The author mentioned that to avoid the situation above
To eliminate problems like the one in Figure 8, Raft never commits log entries from previous terms by counting replicas. Only log entries from the leader’s current term are committed by counting replicas; once an entry from the current term has been committed in this way, then all prior entries are committed indirectly because of the Log Matching Property.
But wouldn't the same problem still occur?
Given the following situation that the author provided
When S5
is elected leader it only looks at its current committed log which is (term3, index1)
and this is going to override term2
entries in all followers.
How does making a leader looking at its own committed log solve the problem?

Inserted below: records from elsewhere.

Relaxed point defects in Li3In3Cd6Te4Se8 (P-4)

Each is one defect in a periodic cell, named by the atoms that it adds and removes. Nearby atoms may have rearranged, and its site needn't be the most stable one. Unless it was free, the lattice is the bulk crystal's, which may come from another functional.

One Cd vacancy (Cd23In12Li12Se32Te16), relaxed in r2SCAN+rVV10:
95
Lattice="12.37 0 0 0 12.37 0 0 0 18.2775" pbc="T T T"
Li 0.023 0.034 0.021
In 3.054 3.119 0.001
In 9.284 9.3 0.022
Li 6.163 12.347 0.015
Li 0.033 6.295 0.118
In 3.039 9.29 0.069
Te 7.602 1.586 1.592
Te 4.695 4.704 1.612
Te 7.615 7.755 1.641
Te 10.927 10.863 1.646
Te 1.444 1.598 1.703
Te 10.97 4.607 1.651
Te 4.763 10.771 1.705
Te 1.344 7.947 1.865
In 3.29 0.189 3.221
In 3.009 6.186 3.247
In 9.303 6.198 3.21
In 9.294 0.109 3.259
Li 6.301 3.258 3.254
Li 6.195 9.23 3.443
Li 12.231 3.004 3.491
Li 12.16 9.499 3.647
Se 4.934 1.641 4.579
Se 7.756 10.808 4.605
Se 1.527 4.58 4.684
Se 7.755 4.688 4.674
Se 4.589 7.705 4.687
Se 10.798 7.703 4.726
Se 10.897 1.349 4.796
Se 1.779 11.454 5.165
Cd 3.135 2.907 6.017
Cd 9.303 2.974 6.005
Cd 6.118 6.123 6.184
Cd 0.057 6.199 6.177
Cd 9.273 9.333 6.245
Cd 6.317 12.361 6.156
Cd 3.2 9.327 6.25
Se 1.591 0.797 6.847
Se 10.976 10.889 7.435
Se 4.558 4.508 7.617
Se 10.818 4.599 7.574
Se 7.68 7.702 7.633
Se 1.514 7.833 7.649
Se 7.749 1.594 7.678
Se 4.869 10.745 7.683
Cd 3.095 12.243 8.902
Cd 9.348 12.243 8.911
Cd 3.074 6.202 9.002
Cd 9.255 6.158 9.053
Cd 12.196 9.354 9.118
Cd 6.154 3.064 9.181
Cd 6.278 9.186 9.301
Cd 11.985 3.372 9.51
Se 4.501 1.475 10.521
Se 10.75 1.429 10.643
Se 1.589 4.643 10.603
Se 7.741 4.624 10.621
Se 4.583 7.661 10.632
Se 10.774 7.683 10.617
Se 1.554 10.832 10.553
Se 7.817 10.856 10.629
Cd 6.128 12.353 12.011
Cd 3.09 3.039 12.131
Cd 0.017 6.211 12.104
Cd 6.18 6.154 12.117
Cd 3.06 9.286 12.088
Cd 0.058 12.346 12.114
Cd 9.224 3.033 12.15
Cd 9.28 9.258 12.154
Se 7.638 1.502 13.602
Se 4.631 4.606 13.616
Se 10.832 4.621 13.569
Se 1.533 7.739 13.627
Se 7.681 7.73 13.633
Se 4.636 10.817 13.586
Se 10.863 10.812 13.62
Se 1.521 1.554 13.653
Li 3.088 6.177 14.887
Li 9.291 6.191 14.856
Li 3.099 12.36 14.88
Li 9.267 12.362 14.854
In 6.165 3.076 15.09
In 12.345 3.12 15.086
In 6.148 9.288 15.084
In 12.366 9.271 15.102
Te 10.792 1.42 16.628
Te 7.762 4.767 16.607
Te 7.75 10.951 16.634
Te 4.58 1.425 16.664
Te 1.53 4.81 16.662
Te 4.563 7.633 16.673
Te 10.795 7.599 16.665
Te 1.573 10.956 16.653
Li 6.198 6.209 18.25
In 9.287 3.11 18.271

Read the caption on this image. Both (d) and (e) are possible resolutions to the state of the log produced by (a), (b), and (c). The problem is, even though in (c) entry (2, 2) was replicated to a majority of the cluster, this is illustrating that it could still be overwritten when S5 is elected in (d). So, the solution is to only allow nodes to commit entries from their own term. In other words, replicating an entry on a majority of nodes does not equal commitment. In (c), entry (2, 2) is replicated to a majority of the cluster, but because it's not in the leader's term (at least 4) it's not committed. But in (e), after the leader replicates an entry from its current term (4), that prevents the situation in (d) from occurring since S5 can no longer be elected leader.